Wednesday, October 25, 2023

Jean Kwok in Conversation

Photo credit: Girl Well Read. Do not use without permission.

Jean Kwok visited the North York Central Library in Toronto to talk about her new book, The Leftover Woman

A young Chinese woman gives birth to a baby girl and is told shortly after delivery that the baby has died. Jasmine grieves deeply for her daughter. A few years later she learns that her husband put their baby up for adoption—another casualty of China’s One Child Policy. Jasmine flees from her controlling husband to track down her daughter in New York City. The parallel narrative also involves the adoptive mother, Rebecca. She is a wealthy white woman who has a doting husband, high-profile career, and beautiful home. 

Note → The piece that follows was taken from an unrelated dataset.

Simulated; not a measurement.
{"formula": "Ce2Tc3Cu", "space_group": "C2/m", "property": "Bader charges", "method": {"name": "r²SCAN, with Bader's analysis of the density", "program": "our DFT code", "known_error": "In our tests on over 100 crystals, our DFT code's and VASP's mean charges of an element differed by 0.01 e in the median, and by about 0.3 e at most, in perchlorates, where our DFT code's match a calculation with all the electrons."}, "notes": ["A Bader charge is not an oxidation state: in a salt it's usually smaller, and in an alloy it also counts how the atoms share the space.", "Our own script averages the atoms' charges, and gives any maximum of the density on a bond between two like atoms of a non-metal or metalloid to those atoms.", "Electrons between the atoms, as in an electride, count as an atom's unless the density has a maximum there.", "The remaining notes are on the crystal's structure and ground state.", "r²SCAN leaves the 4f electron of trivalent Ce at the Fermi level, which can make an insulator a metal. A partly filled 4f shell has several states in r²SCAN, and a calculation can end in one that is up to 0.1 eV per atom above the lowest."], "values": {"mean_charges_e": {"Ce": 1.12, "Tc": -0.57, "Cu": -0.53}, "mean_basin_volumes_Å3": {"Ce": 18.9, "Tc": 18.3, "Cu": 14.7}}, "structure": {"cell": {"a": 8.593, "b": 5.53, "c": 5.459, "beta": 124.15}, "sites": [["Ce", "4i", 0.387, 0, 0.634], ["Tc", "2a", 0, 0, 0], ["Tc", "4e", 0.25, 0.25, 0], ["Cu", "2c", 0, 0, 0.5]], "relaxed_in": "r²SCAN", "starting_structure": "a calculated one from the Alexandria database"}, "ground_state": {"method": "r²SCAN", "program": "our DFT code", "energy_above_hull_meV_per_atom": 0, "magnetic_order": "none"}, "run_times": {"this_property": ["Our DFT code, r²SCAN single point with Bader charges (6 atoms, 810 k-points): 2.9 min on 4 vCPUs (Intel Xeon)."]}}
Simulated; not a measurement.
{"formula": "RbAgPuSe3", "space_group": "Cmcm", "property": "band gap", "method": {"name": "HSE06, without phonons or spin–orbit coupling", "program": "dft", "known_error": "We have no test on such magnets, and in our tests on four magnetic dioxides of actinides HSE06 missed the measured gap by 0.3 eV on average."}, "notes": ["Whether the gap is direct is judged in the zone of the magnetic cell, which is twice as large as the crystal's primitive cell and folds its bands.", "Spin–orbit coupling, which is left out, splits a partly filled f shell, and may change this gap markedly.", "The remaining notes are on the crystal's structure and ground state.", "A partly filled 5f shell has several states in r²SCAN, and a calculation can end in one that is up to 0.1 eV per atom above the lowest, with another gap and another ranking of the magnetic orders.", "r²SCAN puts the filled 5f levels of plutonium too high and the empty ones too low, so the real gap may be much wider than r²SCAN's.", "r²SCAN+rVV10 can choose the wrong magnetic order, or give one to a crystal that really has none."], "caution": "The crystal's structure or ground state is in some doubt; see the notes after the results.", "values": {"band_gap_eV": 0.95, "gap_type": "indirect", "least_direct_gap_eV": 1.16, "band_gap_with_spin_orbit_eV": null}, "structure": {"cell": {"a": 4.249, "b": 14.728, "c": 10.815}, "sites": [["Rb", "4c", 0, 0.2536, 0.25], ["Ag", "4c", 0, 0.5429, 0.25], ["Pu", "4a", 0, 0, 0], ["Se", "4c", 0, 0.9357, 0.25], ["Se", "8f", 0, 0.3738, 0.54]], "relaxed_in": "r²SCAN+rVV10", "starting_structure": "a calculated one from the Open Quantum Materials Database"}, "ground_state": {"method": "r²SCAN+rVV10", "program": "dft", "energy_above_hull_meV_per_atom": 0, "band_gap_eV": 0.24, "band_gap_with_spin_orbit_eV": 0.2, "magnetic_order": "antiferromagnetic"}, "notes_on_the_results": {"notes": ["HSE06 with spin–orbit coupling isn't set up here for magnets. The change that the coupling makes in r²SCAN+rVV10 would leave a gap of 0.91 eV, but what it does to this partly filled shell there needn't hold in HSE06.", "The remaining notes are on the crystal's structure and ground state.", "The ground state's moments on plutonium are the spins alone, without the orbital moments that spin–orbit coupling brings. The real moments on plutonium, and their order, may be quite different, or they may vanish.", "The ground state's band edges weren't searched for again with spin–orbit coupling, so its gap with that may be too wide."]}, "run_times": {"this_property": ["HSE06 single point with band energies, 2 runs (24 atoms, 12 k-points, bands at 6 k-points, spin-polarised): 22 to 26 min each on 32 vCPUs (Intel Xeon).", "PBEsol+U single point, 2 runs (24 atoms, 6 k-points, spin-polarised): 64 s to 2.3 min each on 4 vCPUs (Intel Xeon).", "PBEsol+U search for the lowest filling of the orbitals (24 atoms, 6 k-points, spin-polarised, light settings): 7.1 min on 4 vCPUs (Intel Xeon).", "Together these used 27 vCPU-hours."]}}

Publishing plays a paramount role in the story. Rebecca is an editor-in-chief at a legacy publisher who is dealing with an imminent scandal in order to save her career. Kwok gives her readers a glimpse of the world of publishing and uses it as one of the bridges to the theme of the patriarchy which Jasmine also faces in both China and the west.  

Jean explained that the title of the book is a play on the term “leftover woman” which refers to the women in China who are in their late twenties and are unmarried. It carries a negative connotation as it implies that they are somehow “leftover,” or undesirable. Jasmine: “In China, I'd seen posters warning girls of the danger of becoming leftover women, women that no one wanted. Leftover like scraps on a table, uneaten food, both a sacrilege and wasteful, something that should have nourished our country squandered and turned into rubbish: unwarned, purposeless, of no use to anyone. I was a leftover woman, I realized. After everyone else had carved away what they wanted to see in me and taken what they desired, I was all that was left." 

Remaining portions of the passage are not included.